As I said before, the magic of L is that he pulls out the character that Light never could and it is just painful seeing get butchered in this version.
L in this version is just a weirdo that likes sweets a lot, seats in weird positions and covers his faces, and yes the original L was that…in the surface.
That’s the second biggest problem of the film; it’s an adaptation of Death Note, but just in the surface.
L was great not because he was quirky or adorkable or hot, he was great because he has a role in the story, he was a contrast to Light (A contrast that doesn’t exist in this version), a perspective in the meaning justice (a side that not is precisely completely innocent or even all that lawful or good) and an interest take in the hero-antagonist.
In the movie L gets stripped from his “sympathetic inspector antagonist” and demoted to a full “inspector Javert” trying to murder Light in the quart of the movie. L it’s just another detective, there is not substance to his character, he wants to resolve the case ‘cause this is what he does. The only attempts to go with something with him is his breakdown after Watari is killed but that twist just make his character even more cliché, becomes it striped him completely of his anti-hero status to become the villain…I mean the secondary villain for the sake of…the Hollywood Formula?
This L is not really a bad or a shitty character, his problem,  in the same way that with Light, is that he is just another character, unmemorable, bland and lacking any kind of role or meaning aside of being a secondary antagonist
I would talk about Mia/Misa, but her character it’s so far away of her original depiction that it would be pointless.
Mia is a weird thing really. Not only is her introduction forced as fuck.
I mean the whole scene was something like “Hey wanna see me kill some random people”.
But the really confusing part just comes in her character. I mean what is she? A sociopath? Is she drunk with power? Is she using Light for that reason? Or the Note just makes her wet? And then the movie makes her the Big Bad, with a really stupid plan and a death also kind of stupid. A twist for the sake of a twist that only serves to cement Light as a great schemer in the last minute…as a character she was the worst in the whole film. She was in the movie because she was Misa counterpart but she has no purpose other than make Light more likeable.

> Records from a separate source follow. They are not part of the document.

DFT results

At the HSEsol level, InGaZnO$_{4}$ (space group R3m, rhombohedral) (+1% biaxial strain parallel to (10$\bar{1}$0)) shows a computed energy band gap of 2.74 eV. As measured, unstrained InGaZnO4 (phase not stated) has a band gap of 3.4 eV.

At the r2SCAN+rVV10 level, Sc$_{4}$AsSb$_{2}$Bi (space group P2/m, monoclinic) shows a computed energy band gap of 0.00 eV.

At the BLYP level, cubic CsCdCl$_{3}$ (+3% biaxial strain parallel to (001)) shows a computed energy band gap of 1.30 eV. Experimentally, unstrained CsCdCl3 (P63/mmc) has an optical gap of 4.75 eV (optical absorption).

At the HSE06 hybrid DFT level, Ga5AlP4As2 (space group P3m1) (+2% uniaxial strain along [11-20], other dimensions held) shows a computed energy band gap of 1.10 eV.

According to N12, Bi$_{3}$InS$_{6}$ (space group R3m, rhombohedral) (+4.5% (0001) biaxial strain, out-of-plane dimension fixed) has a computed energy band gap of 0.85 eV.

At the r2SCAN+rVV10 level, Cd$_{2}$Mn$_{3}$SSe$_{4}$ (space group R3m, rhombohedral) (remark: not the ground state) shows a computed energy band gap of 0.59 eV.

According to HSE06 hybrid DFT, Pb4CdSTe4 (space group R-3m) has a computed energy band gap of 0.88 eV.

According to HSE06 hybrid DFT, Co$_{6}$ZnGaSn$_{4}$ (space group P6/mmm, hexagonal) has a computed energy band gap of 0.00 eV.

According to r2SCAN0, HgBiOSe (space group C2, monoclinic) has a computed energy band gap of 2.38 eV.

According to DD-r2SCANH, ZnTe (space group F$\bar{4}$3m, cubic) has a computed energy band gap of 2.50 eV. In experiments on it, the band gap is 2.26 eV.

According to DFT-LDA, Ba$_{2}$STe (space group R3m, rhombohedral) has a computed energy band gap of 2.03 eV.

At the ωB97X level, Al4NP3 (space group P-4m2) (on the lattice of Ga4NP3) shows a computed energy band gap of 6.46 eV.

According to DFT (PBEsol), HfNb$_{3}$S$_{6}$ (space group R$\bar{3}$, rhombohedral) has a computed energy band gap of 0.31 eV.

At the PBE0 level, half-Heusler TiIrAs (+0.5% biaxial strain parallel to (001)) shows a computed energy band gap of 2.18 eV.

At the HSE06 hybrid DFT level, RbIn$_{2}$TlSe$_{4}$ (space group P$\bar{6}$m2, hexagonal) (+1% biaxial strain parallel to (10$\bar{1}$0)) shows a computed energy band gap of 1.37 eV.

At the vdW-DF2 level, MoRu$_{4}$Co (space group R3, rhombohedral) (+0.8% biaxial strain parallel to (0001)) shows a computed energy band gap of 0.00 eV.

According to HISS+SOC, In$_{4}$LiI$_{5}$ (space group R$\bar{3}$m, rhombohedral) has a computed energy band gap of 1.52 eV.

According to HSE06 hybrid DFT, Ga4Al3PAs6 (space group R3m) has a computed energy band gap of 1.80 eV.

At the HSE06 hybrid DFT level, CrNi$_{5}$ (space group P$\bar{6}$2m, hexagonal) shows a computed energy band gap of 0.00 eV.

At the DFT (PBEsol) level, HfCrAg (space group P4/nmm) shows a computed energy band gap of 0.00 eV.

At the r2SCAN-L level, Mg$_{2}$Zn$_{2}$S$_{3}$Se (space group Pm, monoclinic) (+1.6% uniaxial strain parallel to [010]) shows a computed energy band gap of 2.66 eV.

At the HSE06 hybrid DFT level, ZnSiPSb (space group Cc, monoclinic) (+1.5% (001) biaxial strain, out-of-plane dimension fixed) shows a computed energy band gap of 1.43 eV.

According to PBEsol+DMFT, Ta3OsRu2Fe3Zn3 (space group Imm2) has a computed energy band gap of 0.00 eV.

At the HSE06 hybrid DFT level, Be (space group P6$_{3}$/mmc, hexagonal) (+5.4% [0001]/[11$\bar{2}$0] shear strain) shows a computed energy band gap of 0.00 eV. Experimentally, unstrained Be (P63/mmc) has a band gap of 0 eV (a metal, no gap).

First-principles data

WP4O12 [C2/c, no. 15] / r²SCAN+U / average electron effective mass: 15.00 mₑ
Y2H2BrCl3 [P3m1, no. 156] / r²SCAN+rVV10 / average electron effective mass: 2.40 mₑ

DFT results

[r2SCAN+SOC] orthorhombic Al3AgTi2 [Cmmm]: electronic DOS in a window of about ±0.2 eV centered on the Fermi energy = 0.445 states/eV per atom
[PBEsol] hexagonal InZr4C2S [P-6m2], neutral antisite Zr on the In sublattice, 32-atom cell: electronic DOS in a window of about ±0.4 eV centered on the Fermi energy = 0.402 states/eV per atom
[PBE0-1/3] alpha-MoNiO4, Li dopant on a Mo site (site 1 of 2), 1 in 4 (remark: doubtful: the cells may be in different spin or electronic states, so their differences needn't come from the stated change): calculated widest band gap in the vicinity of the Fermi level = 3.834 eV, calculated energy gap between occupied and unoccupied states = 3.834 eV, net spin magnetization integrated over the cell = 5 μ_B; vs experimental value: undoped MoNiO4 (monoclinic alpha-MoNiO4, C2/m): band gap = 2.35 eV (powder, UV-Vis absorption)
[HISS+SOC] cubic BaSiF6 (001) [Fm-3m], 12.8 Å film: conduction band minimum below the vacuum level = 1.3 eV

Computed values

Task: estimate the HSE06 result for Hf3Ta2O11 (space group P21/c).
Answer: V/N 10.4 Å^3/atom

Task: estimate the r2SCAN result for LaPdSi (space group I41md).
Answer: V/N 22.4 Å^3/atom

Task: estimate the r2SCAN+U result for Li2CrO3 (lithium chromium oxide) (space group Immm, no. 71).
Answer: V/N 8.1 Å^3/atom

Task: estimate the r2SCAN result for gamma-MnO(OH) (space group P21/c).
Answer: V/N 8.4 Å^3/atom
In experiments on it, the volume is 8.45 Å³/atom (diffraction).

According to r²SCAN-D4/SMD//B3LYP-D4 with 12 explicit outer waters, the aqueous ligand substitution [InCl₅(H₂O)]²⁻ + Cl⁻ → [InCl₆]³⁻ + H₂O (remark: the same calculation in ωB97M-V/SMD missed its lab check; the method's mean absolute error on like measurements is 1.9 log units) has a log stability constant (log₁₀ K) at 25 °C of -5.6.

anisotropic Eliashberg theory in PBEsol gives TiMo₂B₄ [Immm, No. 71] a superconducting temperature by anisotropic Eliashberg theory of 1.0 K.
r2SCAN+rVV10 gives LiAgAs₂Te₄ [P2₁/m, No. 11] a formation energy of -0.2 eV/atom.
r2SCAN, from the optical spectrum gives 1T-tantalum(IV) sulfide [P3̄m1, No. 164] a plasma energy of the free electrons of 4.59 eV. Experiment gives TaS2 (P63/mmc) a plasma energy of 2.98 eV (single crystal, in the basal plane, in-plane reflectivity).
r2SCAN meta-GGA predicts that Th₂In [P6₃/mmc, No. 194] has a volume of 30 Å³/atom.
r2SCAN meta-GGA gives IrSiAs3 [P21] an electronic permittivity of 18.79, a lowest optical vibration of 119 cm⁻¹, a highest vibration at Γ, with the longitudinal shift of 427 cm⁻¹, a largest principal refractive index of 4.42 and a mean Born charge of Ir of -3.47 e.
r2SCAN+rVV10 predicts that Ta₂SiTe₂ [R3m, No. 160] has a volume of 22 Å³/atom.
r2SCAN meta-GGA gives zinc metaarsenite [P2₁/c, No. 14] an electron effective mass of 1.07 m_e.
r2SCAN meta-GGA predicts that CuZn2AlS4 [Pmn21] has a magnetic moment of 0.0 μB/atom.
G0W0 with spin-orbit coupling predicts that tellurium(IV) oxide [P2₁2₁2₁, No. 19] has a calculated band gap of 4.6 eV. When TeO2 (α, P41212) is measured, the optical gap is 3.75 eV.
HSE06 hybrid DFT gives YInS₂ [R3̄m, No. 166] a calculated band gap of 1.5 eV.
r2SCAN meta-GGA predicts that tribasic sodium phosphate [R3c, No. 161] has a magnetic moment of 0.0 μB/atom.
r2SCAN meta-GGA predicts that LuCu₂Si₂ [I4/mmm, No. 139] has a resistivity at 300 K of 10 μΩ cm.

Do you remember how tense a suspenseful the anime/manga was? There is not of that here.
Death Note was thrilling supernatural drama, with a lot of twist and turns, mind games and, overall, a great police series. As I said in the begging one of the best things of Death Note is how its flows.
Death note 2017, it’s not a mystery, it’s not a police drama, even the supernatural elements are reduced to their minimum…And it comes down to the begging, the great problem is that this is just a very tame superficial adaptation, the note, the candies, the shinigamis, the KEIKAKUs, but without the substance or the style (Even the genre) that make the original first half so great.